The other argument is that if you don't apply it on that basis, then it is going to cause all sorts of practical problems, which I tried to place before you to indicate what kind of practical problems it will cause.

CHAIRPERSON: Shouldn't the legal test be, each case has to be dealt with according to its particular circumstances and the evidence that has been led in the case?

MR DU PLESSIS: Mr Chairman, yes, as long as the committee takes into account the jurisdictional facts in the Act, and the requirements in the Act, and obviously, obviously in respect of the discretion, one should take that into account, but one should also remember that if my argument is correct that you should have regard to the facta probanda of each incident and you should have regard to each specific incident for which amnesty is applied for, it's not necessary to have regard to anything further and it was not necessary to disclose anything further around that.
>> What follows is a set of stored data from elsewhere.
Calculated properties

Within CCSD(T)//ωB97X-D3(BJ), gaseous GeF(NH2)3 (name: triaminofluorogermane) (remark: not checked against measurements) is found to have a vertical ionization energy of 10.38 eV and an adiabatic ionization energy of 9.26 eV.
Within ωB97M-V/SMD//B3LYP-D4, wet-chemical scission of the organosilicate low-k model compound SiF₃–CH₃ at its Si–C bond by OH⁻ plus N(CH₃)₄⁺ in aqueous medium (3 additional explicit water molecules, 1 M preassociated etchant, associative pathway) (remark: this method missed its lab check) is found to have a gas-phase electronic part of the Gibbs energy barrier at 25 °C of 179.4 kJ/mol, a continuum solvation part of the Gibbs energy barrier at 25 °C of -35.1 kJ/mol, a zero-point part of the Gibbs energy barrier at 25 °C of -6.8 kJ/mol, a thermal enthalpy part of the Gibbs energy barrier at 25 °C of -5.9 kJ/mol and an entropic (-TΔS) part of the Gibbs energy barrier at 25 °C of 14.3 kJ/mol.
the gas-phase dissociation FeI(CO)3⁻ → FeI(CO)2⁻ + CO was studied in ωB97M-V//ωB97X-D3(BJ) (remark: not checked against measurements; the double hybrid and the other functionals disagree; a ground state's spin is unsure; spin-contaminated), where its dissociation energy at 0 K equals 1.25 eV.
gaseous NClBr⁺ (singlet, cation of: bromochloronitrogen) was studied in ωB97X-D3(BJ), where its Hirshfeld charge on the N atom equals 0.07 e, its Hirshfeld charge on the Cl atom equals 0.42 e and its Hirshfeld charge on the Br atom equals 0.51 e.
Within ωB97M(2)//PBE0-D3(BJ), the gas-phase reaction Zr(tBu)Cl3 → ZrHCl3 + Me2C=CH2 (remark: not checked against measurements) is found to have an activation enthalpy at 298 K (one step) of 122.5 kJ/mol.
Within transition-state theory on optB88-vdW//r2SCAN+rVV10, butanal adsorbed on Mo(110) (clean surface) (surface cell area 1.12 nm²) (remark: not checked against measurements) is found to have a Arrhenius activation energy of molecular desorption (250 °C) of 2.24 eV, a log10 of the rate constant of molecular desorption in s⁻¹ (150 °C) of -8.0, a log10 of the rate constant of molecular desorption in s⁻¹ (250 °C) of -2.9, a log10 of the rate constant of molecular desorption in s⁻¹ (350 °C) of 0.6 and a log10 of the rate constant of molecular desorption in s⁻¹ (450 °C) of 3.0.
the unimolecular decomposition of isolated B(NH₃)⁺ to NH₃ and B⁺ was studied in ωB97M-V//ωB97X-D3(BJ) (remark: not checked against measurements), where its dissociation energy at 0 K equals 3.02 eV.
Within r2SCAN+rVV10, Al(NMe2)3 adsorbed on Ir(111), with a quarter layer of O in fcc hollows (2×2) (molecularly adsorbed at 0.98 per nm²) (remark: not checked against measurements; counts from the monomer, though the vapour can be largely dimers) is found to have an adsorption energy (negative if bound) of -3.55 eV.
gaseous PdI⁺ (triplet, cation of: palladium monoiodide) was studied in ωB97M-V//ωB97X-D3(BJ) (remark: the singlet is spin-contaminated, so the true gap is probably about twice this; a ground state's spin is unsure), where its electronic energy of the singlet relative to the triplet equals 0.07 eV.
The band of the symmetric Si-H stretch of SiH2 bonded to I and O (one mode per cell) at the reacting site after the step O-H* + SiH2I2 → O-SiH2I* + HI on α-cristobalite SiO₂(101) surface with 4.9 single silanol groups per nm² (1.6 nm² surface cell) was studied in r2SCAN+rVV10 (remark: not checked against measurements; the product may have lower forms), where its infrared intensity (per cell, field normal to the surface) equals 6.2 km/mol.
An O atom (bonded to 2 In and 2 Zn; 2.83 Å from the defect) at an O vacancy holding two H (charge +2; as one H on metal and a hydroxyl; the missing O was bonded to 3 In; nearest metals In at 2.1 Å, In at 2.2 Å, In at 2.9 Å, Zn at 3.5 Å and In at 3.6 Å) in a-In-Zn-O (cation ratio In:Zn = 1:5) was studied in LAK on r2SCAN geometries (remark: such values missed their lab check; a learned potential made the glass; the sign means little, as η is near 1), where its quadrupole coupling C_Q of ¹⁷O equals -1.73 MHz.
the P42/nmc tetragonal modification of HfO₂ (on a (001) polar-phase template at +1% epitaxial strain, each phase in its own minimum-energy orientation) was studied in DFT-LDA (remark: the same calculation in r2SCAN+rVV10 missed its lab check), where its energy relative to the polar Pca21 film equals 82.0 meV per formula unit.
the gas-phase reaction HfCpCl3 + cyclo[OSiH2OSiH2OSiH2] → Hf(OSiH2OSiH2OSiH2(cyclo[CHCHCHCHCH]))Cl3 (second reactant: a molecular model of a siloxane ring of three Si; surface modeled: silica) was studied in ωB97M-V//ωB97X-D3(BJ) (remark: not checked against measurements), where its activation enthalpy at 298 K (from separated reactants, singlet path) equals 178.2 kJ/mol.
Indium-site bismuth (Bi(In)) in rhombohedral GaInO₄Zn (space group R3m) was studied in r2SCAN meta-GGA, where its Bader charge of the Bi atom (defect charge +2) equals 2.57 e, its Bader charge of the Bi atom (defect charge +1) equals 2.20 e and its Bader charge of the Bi atom (defect charge 0) equals 1.95 e.
The hydrogen–hydrogen complex (Hᵢ–Hᵢ) in monoclinic ordered Hf₀.₅Zr₀.₅O₂ (space group Pc) (polar orthorhombic phase, Hf and Zr in alternate (001) planes, charge -1, spin 1/2, about C1 symmetry, nucleus: O with 1 H at 2.13 Å, 2 Hf at 2.13 to 2.20 Å and 2 Zr at 2.13 to 2.33 Å, 4.6 Å from the atom with the most spin) was studied in HSE06 hybrid DFT (remark: this charge is never the stable one), where its net p spin on the atom (in its PAW sphere) equals 0.024 electrons.
An O atom (bonded to 3 Ga; 3.10 Å from the defect) at interstitial H (charge +1; as a hydroxyl; nearest metals Ga at 2.3 Å, Ga at 2.4 Å, Ga at 2.5 Å, Ga at 2.7 Å and Ga at 3.1 Å) in Ga₂O₃ in the amorphous phase was studied in LAK on r2SCAN geometries (remark: such values missed their lab check; a learned potential made the glass), where its quadrupole coupling C_Q of ¹⁷O equals 4.59 MHz.
Within r2SCAN-D4//ωB97X-D3(BJ), the gas-phase dissociation PdCl2(PMe3) → PdCl2 + PMe3 (remark: not checked against measurements) is found to have a bond dissociation energy at 0 K of 3.12 eV.
the third transition state in the aqueous cleavage of the Si-O bond of SiF3-OSi(CH3)3 (a cluster model of a silylated oxide or low-k film) by OH⁻ (3 further explicit waters, etchant at 1 mol/L, associative path; at this point: 2 H transfers) was studied in B3LYP-D4/C-PCM, where its Si-O distance (bond to the leaving group) equals 1.805 Å and its magnitude of the imaginary frequency equals 362 cm-1.
the appearance of F⁺ from gaseous IrF₄ under electron impact (co-products: IrF₃ + 2 e⁻) was studied in ωB97M-V//ωB97X-D3(BJ) (remark: not checked against measurements), where its thermochemical threshold energy at 0 K equals 21.19 eV.
the gas-phase reaction Ti(SiCl3)Cl3 → TiCl3 + SiCl3 was studied in CCSD(T)//PBE0-D3(BJ) (remark: not checked against measurements), where its bond dissociation enthalpy at 298 K equals 180.3 kJ/mol.
the reactant complex of the gas-phase abstraction CuI + H → Cu + HI (S = 1/2) was studied in PW6B95-D3(BJ)//ωB97X-D3(BJ) (remark: not checked against measurements), where its enthalpy at 298 K relative to the separated reactants equals -119.8 kJ/mol.
the aqueous GeH₂(SiH₃)-OH + F⁻ reaction (Ge–O cleavage, SiGe cluster model) (extra explicit waters: 3, etchant: 1 M, mechanism: associative, path: alternative to the lowest found) was studied in DLPNO-CCSD(T)/CBS//B3LYP-D4 plus ωB97M-V/SMD solvation (remark: this method missed its lab check; rough, as a constrained structure stands in for a saddle), where its Gibbs energy barrier at 25 °C (largest rise from the reactants or any minimum reached first) equals 94.6 kJ/mol.
gas-phase ligand exchange between TiBr₄ and Al(CH₃)₃ to form Ti(CH₃)Br₃ and Al(CH₃)₂Br was studied in ωB97X-D3(BJ), where its Ti-Br distance (reacting bond in the first reactant) equals 2.30 Å, its Ti-Br Mayer bond order (reacting bond in the first reactant) equals 1.24, its Hirshfeld charge on the Ti in the first reactant equals 0.30 e, its Al-C distance (reacting bond in the second reactant) equals 1.96 Å, its Al-C Mayer bond order (reacting bond in the second reactant) equals 1.05 and its Hirshfeld charge on the Al in the second reactant equals 0.59 e.
Within r2SCAN+rVV10, the reaction 1/2 Cl2(g) → Cl(surface) on Cl-covered Si(100) at 3.4 Cl atoms/nm², starting from the clean p(2×2) buckled-dimer surface (1.18 nm² supercell) (remark: this method missed its lab check on metals) is found to have a mean reaction energy (from zero up to this coverage) of -2.83 eV and a mean reaction energy (from 1.7 per nm² up to this coverage) of -2.83 eV.
a free pair of neutral silicon and osmium atoms (lowest state identified, spin-unrestricted SCF) was studied in scalar-relativistic r2SCAN, where its net number of unpaired spins (0.25 Å apart) equals 0.00, its net number of unpaired spins (0.3 Å apart) equals 2, its net number of unpaired spins (0.35 Å apart) equals 2, its net number of unpaired spins (0.4 Å apart) equals 0.00, its net number of unpaired spins (0.45 Å apart) equals 0.00 and its net number of unpaired spins (0.5 Å apart) equals 0.00.
An O atom (bonded to 3 In and 1 Zn; 2.44 Å from the defect) at interstitial H (charge +1; as a hydroxyl; nearest metals Zn at 2.2 Å, In at 2.5 Å, In at 2.6 Å, In at 2.7 Å and In at 2.9 Å) in amorphous indium gallium zinc oxide with an atomic ratio of In:Ga:Zn = 10:1:1 was studied in r2SCAN meta-GGA (remark: not checked against measurements; a learned potential made the glass; without the cell's charged background, about 0.2 eV higher per unit of positive charge; with the core hole its sign may differ), where its initial-state O 1s binding-energy shift (relative to its element's mean in the defect-free film) equals -0.55 eV and its initial-state O 1s binding-energy shift (relative to the same atom without the defect) equals 0.01 eV.
Within RPBE on r2SCAN geometries, titanium-site manganese (Mn(Ti)) in cubic NTi (space group Fm-3m) is found to have a magnetic moment of Mn of 3.58 μB.
the gas-phase dissociative electron attachment e⁻ + ZnEt2 → ZnEt⁻ + C2H5 was studied in B2GP-PLYP-D3(BJ)//ωB97X-D3(BJ) (remark: not checked against measurements), where its thermochemical threshold energy at 0 K equals 2.00 eV.
the tetragonal (P42/nmc) phase of Hf₀.₂₅Zr₀.₇₅O₂ doped with Sc on 6.25% of cation sites, with 1.56% of the O sites vacant for charge compensation (no applied stress, one SQS realization with cell contents Zr₂₃Hf₇Sc₂O₆₃) was studied in DFT-LDA (remark: not checked against measurements), where its shortest edge of the pseudocubic cell equals 5.021 Å, its middle edge of the pseudocubic cell equals 5.021 Å and its longest edge of the pseudocubic cell equals 5.086 Å.
The reaction OMe* → H2C=O* + H* (ligand's decomposition on a metal; following MeOH → OMe* + H) on bare Ru(0001) (1.01 nm² cell) was studied in transition-state theory on r2SCAN+rVV10, where its log10 of the rate constant of crossing the barrier in s⁻¹ (100 °C) equals 5.1, its log10 of the rate constant of crossing the barrier in s⁻¹ (200 °C) equals 6.7, its log10 of the rate constant of crossing the barrier in s⁻¹ (300 °C) equals 7.8 and its log10 of the rate constant of crossing the barrier in s⁻¹ (400 °C) equals 8.5.
the aqueous equilibrium [Co(H2O)6]²⁺ + C5H7O2⁻ ⇌ [Co(C5H7O2)(H2O)4]⁺ + 2 H2O (ligand, in any protonation state: acetylacetonate) was studied in PBE0-D3(BJ)/SMD//B3LYP-D4 with 12 explicit outer waters (remark: the same calculation in ωB97M-V/SMD missed its lab check; the method's mean absolute error on like measurements is 2.2 log units), where its log10 of the binding constant at 25 °C equals 9.5.
SiH₂F* → SiHF* + H* on Ni/Si-terminated NiSi(111) was studied in optB88-vdW//rev-vdW-DF2 (remark: the same calculation in rev-vdW-DF2 missed its lab check), where its activation barrier from the adsorbed reactant equals 0.55 eV.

That is simply a method of determining what should be fully disclosed or not. If you move further away from those parameters, it may become a very difficult situation, and that was the submission I wanted to make.

At the end of the day, my submission is that the discretion of the committee is not unfettered, but should be limited according to such an interpretation.

As it pleases you.

MR BRINK: Just one question to anybody who could assist me, is there an onus on anybody to convince the committee that a full disclosure hasn't been made?

ADV DE JAGER: Has not been made?

MR BRINK: Has not been made. On what basis should the committee decide whether a full disclosure has been made or not been made?

MR BOOYENS: Mr Chairman, that's the, unless somebody wants to volunteer on that one, it seems to me I'll have to. If one looks at the wording of the Act, the requirement is that the committee must be satisfied (a), (b) and (c), (c) being a full disclosure having been made. Now, satisfied would be the same situation, as I said in my heads of argument, satisfied means an accused in a criminal case hasn't got an onus, but if his evidence is such that the Court finds itself in a position where it says, "I may not believe you, but it may be reasonably possibly true", that is the effect of the cases that I've quoted to you, Mr Chairman, so the onus, if one wants to call it that, and I don't think onus is the right word here...

CHAIRPERSON: No, I agree with you.

MR BOOYENS: I think one would rather call of the, a duty which, it's probably not the correct word, but I think you understand what I'm getting at, Mr Chairman, that there's a duty on him who wants amnesty to put before the Amnesty Committee a certain set of facts, which may not necessarily be true, the committee may feel it's not necessarily true, but as long as there's a reasonable doubt that it may be true, the committee will have to give him the benefit of the doubt there.

If I may just join, in that regard, Mr Chairman, and I promise I won't be long, in something that the chairman said to my learned friend, Mr Du Plessis, "What do we then do if we have got five different applications, all of them different, and we cannot decide which one is the truth?" The logical answer to that seems to me to be, the chairman said it will make the committee look stupid, I do not agree, with all due respect, if you have similarly got a situation of five accused telling different stories, you cannot reject them, they're entitled to the benefit of the doubt, and the biggest problem is, if you've got five applicants, five stories, they tell you five stories, you don't know which one to believe, so any one of them may be true, are you now going to prejudice the man that is telling the truth because you cannot say who you should believe? That is really the question, Mr Chairman.

Mr Chairman, I think that is as far as I can take it, unless there's something else. Thank you.

CHAIRPERSON: We will reserve our judgment. It will be given in due course. We thank everybody who co-operated and helped us to enable us to be here today and to hear the argument. We will adjourn.